For me, the MIMY project represents participation, learning from other migrants' experiences, and sharing my own experiences. It has been of great importance to me, as a peer researcher in the MIMY project in Sweden, to see how my own experience of migration and integration can be both similar and different from other migrants. I migrated with my family from Somalia to Sweden in 2013.
In this project, I have felt like a link between the researchers and the participants as I have helped the researchers and the participants to understand each other, both culturally and in matters of interpretation. I have also discussed with the researchers about the different topics that emerged in interviews with the participants and how to see these topics from different perspectives. My role as a peer-researcher has made me take a step into the academic world and gained insight into what research means, and it has aroused an interest in me to immerse myself in the subject of migration and integration.

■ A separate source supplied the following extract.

Computed values

We ran PET-MAD (a learned potential) on the second structural variant of the Σ9(114) boundary in molybdenum with sulfur occupying interstice 2 and found that its segregation energy normalised per defect is -2.69 eV and its excess volume per unit area is 0.602 Å. When a Σ9(221) boundary in copper with carbon substituted at the large-volume site and a host vacancy at the small-volume site is calculated with PET-MAD (a learned potential), the segregation energy normalised per defect is -0.452 eV and the excess volume per unit area is 0.865 Å. We ran r2SCAN on a Σ9(114) CSL boundary in Cu with S inserted interstitially at site 1 and found that its segregation energy normalised per defect is -0.231 eV, its grain boundary energy per unit area is 0.596 J/m², its excess volume per unit area is 0.837 Å and its specific resistance is 0.4835 fΩ m². When the Rh Σ11(113) GB with P and H co-segregated to interstitial sites 1 and 2 respectively is calculated with r²SCAN (VASP, on a learned potential's structure, coarse mesh), the segregation energy normalised per defect is -0.489 eV and the grain boundary energy per unit area is -0.814 J/m². When a (11-21) Ru GB with S solute occupying the substitutional site with less free volume is calculated with PET-MAD (a learned potential), the segregation energy normalised per defect is 0.178 eV, the grain boundary energy per unit area is 0.816 J/m² and the excess volume per unit area is 0.705 Å. When a Σ9(221) grain boundary in Cu with O in hole 1, in a 3-fold cell is calculated with PET-MAD (a learned potential), the segregation energy normalised per defect is -0.922 eV and the excess volume per unit area is 0.344 Å. We ran LDA (VASP) on the Co Σ19(331) GB with F substituting for Co at the open site and found that its segregation energy normalised per defect is -2.13 eV and its grain boundary energy per unit area is -1.17 J/m². We ran PET-MAD (a learned potential) on a Σ11(113) grain boundary in Rh with substitutional S at the loose site and found that its segregation energy normalised per defect is -1.07 eV, its grain boundary energy per unit area is -0.997 J/m² and its excess volume per unit area is 1.19 Å. We ran r2SCAN on a Σ9(221) CSL boundary in Mo with O inserted interstitially at site 1 and found that its segregation energy normalised per defect is -2.39 eV, its grain boundary energy per unit area is 0.992 J/m², its excess volume per unit area is 0.448 Å and its specific resistance is 1.091 fΩ m². We ran PET-MAD (a learned potential) on a (10-14) grain boundary in ruthenium containing a monovacancy at its compressed site and found that its segregation energy normalised per defect is -1.59 eV, its grain boundary energy per unit area is 1.92 J/m² and its excess volume per unit area is 0.290 Å. We ran PET-MAD (a learned potential) on a (10-15) grain boundary in Ru with O in hole 1 and O in hole 2 and O for its roomy atom and O for its tight atom and found that its segregation energy normalised per defect is -1.79 eV, its grain boundary energy per unit area is -1.73 J/m² and its excess volume per unit area is 1.00 Å. We ran PET-MAD (a learned potential) on a Σ13(510) grain boundary in W with C in hole 1 and P for its roomy atom and found that its segregation energy normalised per defect is -1.68 eV and its excess volume per unit area is 1.08 Å. When a Σ13(320) grain boundary in Cu with S in hole 1 and O for its roomy atom, in a 2-fold cell is calculated with r2SCAN, the segregation energy normalised per defect is -0.661 eV, the excess volume per unit area is 0.925 Å and the specific resistance is 0.6926 fΩ m². We ran PET-MAD (a learned potential, grain ang: 16, relaxed ang: 12) on a Σ = 19 (116) rhodium grain boundary decorated with H in both interstitial void 1 and the spacious substitutional site, S in interstitial void 3 and P in the compressed substitutional site and found that its segregation energy normalised per defect is -0.661 eV, its grain boundary energy per unit area is 0.316 J/m² and its excess volume per unit area is 0.954 Å. When a (10-12) grain boundary in Ru with C in hole 2 and O for its tight atom is calculated with r2SCAN, the segregation energy normalised per defect is -1.25 eV, the grain boundary energy per unit area is -1.34 J/m², the excess volume per unit area is 0.896 Å and the specific resistance is 0.792 fΩ m². When a Σ17(530) grain boundary in Cu, second form, with its tight atom taken out is calculated with PET-MAD (a learned potential), the segregation energy normalised per defect is -0.894 eV, the grain boundary energy per unit area is 1.40 J/m² and the excess volume per unit area is 0.486 Å.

During the project, we interviewed many different people with different migratory backgrounds, and they all had different views on the concept of “integration”. I noticed that the participants many times linked “integration” to what they lack in Swedish society. For example, those who do not know the Swedish language believe that they are not integrated into society, as well as for those who do not have a job but can speak good Swedish. Those who know the language and have a job may still think that they are not integrated into Swedish society because they lack belonging and community. Although most people agree that it is important to learn the new language in the new country, find a job, and live safely with your family, there may still be a gap between a person and society. Integration, for many people who I know myself, is about feeling at home, and feeling belonging and community with the people you live with in your neighbourhood/city/country. It’s a society where you feel that give and take and where no one doubts your efforts and that you are part of this society. Before we carried out the interviews with migrant youth with positive experiences in Sweden, I thought I was alone with the idea that integration is not just about knowing the language and having a job. But while conducting the interviews I heard others who think the same as I do despite having come a long way in their careers.
The participants we interviewed have had different living conditions and privileges, but what is common to all is that they have encountered challenges during the time they rebuild their lives in the new country, in this case Sweden. They have chosen to believe in themselves instead of giving up, they have resisted obstacles, and dared to take a place in this country and asserting themselves. They silenced voices that told them they were a burden to society and instead raised voices that spoke of them as resources. The main resource of the migrants we interviewed was first and foremost their strong desire to succeed, but also that they’ve had people around them that have supported and helped them achieve their goals.
As a co-researcher, I have learnt incredibly much from the people I met, both researchers and participants. They all broadened my view on migration and integration. It has been a truly meaningful experience to be a part of this project.